Congressional Republicans have proved themselves divided and incapable of adopting a coherent strategy, with a significant minority determined to light the way with an auto-da-fe. Meanwhile, an administration that seeks to transform American health care cannot run a website — a breathtaking gap between ambition and competence. And its responses to failure — denial, defensiveness and secrecy — have been as discrediting to Obamacare as any technical breakdown.

At the same time Republicans seem uninterested in governing, Democrats seem incapable of it. It is little wonder that only 19 percent of Americans trust the federal government to do what's right — a seven-point drop since January.

This is clearly, as I've argued, bad news for liberalism, which requires a modicum of trust in government in order to operate. Does anyone believe the failed launch of Obamacare has increased the chances for passage of a federal law guaranteeing universal preschool education or further regulating greenhouse gas emissions?

On health care, some liberals are reduced to arguing that Obamacare is needlessly complex because the role of government is not large enough — that the logical solution is the simplicity and efficiency of a single-payer system. It is a form of political delusion as deep as any found on the Ted Cruz right. A government fiasco is not the prelude to a more comprehensive government takeover. And Kathleen Sebelius is not Claudius hiding behind the curtain, about to be elevated as the emperor of all things health care.

But there is a serious danger here for the GOP as well. Republicans who believe that their only political task is to reflect — to exactly mirror — public distrust for government have drawn the wrong lesson. Those who ride such purely negative populism to power will merely become newer objects of public disdain. Americans do not want public officials who share their contempt for government; they want public officials who no longer justify it.
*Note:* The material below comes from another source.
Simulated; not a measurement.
{"formula": "MnSb2N4H8S4", "space_group": "C2/c", "property": "band gap and magnetic moments under pressure", "method": {"name": "r²SCAN+rVV10, from cells of slightly less and more volume with the shape and atoms relaxed, at 0 K", "program": "dft", "known_error": "In our tests of r²SCAN on nine mostly stiff crystals without moments, the gap's dE/d ln V was on average 1.0 eV from the measured one and its dE/dP 7 meV per GPa, though a soft crystal's error per GPa can be many times that, and those tests say nothing of a magnet's slopes."}, "notes": ["Its molecules, chains or layers are only weakly bound to one another, so the modulus, and any slope per GPa, is rough.", "The slopes leave out spin–orbit coupling, which can change them.", "The remaining notes are on the crystal's structure and ground state.", "Without a U, the gap in r²SCAN+rVV10 of a compound with moments on an open d shell can be several times too narrow.", "r²SCAN+rVV10 can choose the wrong magnetic order, or give one to a crystal that really has none."], "structure": {"cell": {"a": 19.521, "b": 4.354, "c": 11.715, "beta": 92.6}, "sites": [["Mn", "4a", 0, 0, 0], ["Sb", "8f", 0.1973, 0.1344, 0.1397], ["N", "8f", 0.0352, 0.3629, 0.3789], ["N", "8f", 0.0682, 0.3669, 0.9269], ["H", "8f", -0.009, 0.4367, 0.3377], ["H", "8f", 0.0658, 0.2674, 0.3195], ["H", "8f", 0.0975, 0.2732, 0.8653], ["H", "8f", 0.1008, 0.4482, 0.9906], ["S", "8f", 0.0947, 0.1707, 0.6538], ["S", "8f", 0.2055, 0.2512, 0.3458]], "relaxed_in": "r²SCAN+rVV10", "starting_structure": "a measured one from the Crystallography Open Database"}, "values": {"gap_slope_with_pressure_meV_per_GPa": -225, "gap_slope_with_log_volume_eV": 6.4, "least_direct_gap_slope_with_log_volume_eV": 4.75, "log_moment_slope_with_log_volume": 0.03, "hydrostatic_bulk_modulus_GPa": 28.4}, "ground_state": {"method": "r²SCAN+rVV10", "program": "dft", "energy_above_hull_meV_per_atom": 109, "band_gap_eV": 1.03, "band_gap_with_spin_orbit_eV": 1.0, "magnetic_order": "antiferromagnetic"}, "notes_on_the_results": {"notes": ["With 2% less and more volume (steps of 0.02 in ln V), and the shape and atoms relaxed, in the same magnetic order, the pressure changes by +0.60 and −0.54 GPa, which is a bulk modulus of 28.4 GPa. Each 1% of volume changes a by 0.16%, b by 0.39% and c by 0.46%, and the angles too.", "The r²SCAN+rVV10 gap changes by −129 meV when squeezed and by +126 meV when stretched, so dE/d ln V is 6.40 eV and dE/dP is −225.0 meV per GPa.", "The least direct gap changes by −101 meV when squeezed and by +89 meV when stretched, so its dE/d ln V is 4.75 eV and its dE/dP is −167.2 meV per GPa.", "The integral of the spin density's size, which is 0.26 μB per atom, changes by −0.07% when squeezed and by +0.06% when stretched, so d ln m/d ln V is 0.03."]}, "run_times": {"this_property": ["r²SCAN+rVV10 relaxation in a fixed cell, 9 runs (38 atoms, 80 k-points, spin-polarised): from 61 s (3 steps) to 2.2 min (7 steps) on 16 vCPUs, summing to 14 min.", "r²SCAN+rVV10 single point with band energies, 3 runs (38 atoms, 80 k-points, bands at 34 k-points, spin-polarised): 41 to 43 s each on 16 vCPUs (AMD EPYC), summing to 2.1 min.", "Together these used 4.4 vCPU-hours."]}}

The alternative to grandiosity and incompetence is not to do nothing. It is to achieve policy goals in ways that are practical, incremental and effective. Americans have not ceased looking for responses to routine educational failure, persistent economic stagnation — or to the problems of an expensive, inequitable health care system. These are public challenges, in which government plays an inescapable role. A successful political party will provide a superior conception of that role.

This realization seemed to have dawned in the immediate aftermath of the GOP's 2012 presidential loss. The Republican National Committee issued its “Growth and Opportunity Project” report, a brutally self-critical call for innovation in appealing to younger, minority and working-class voters.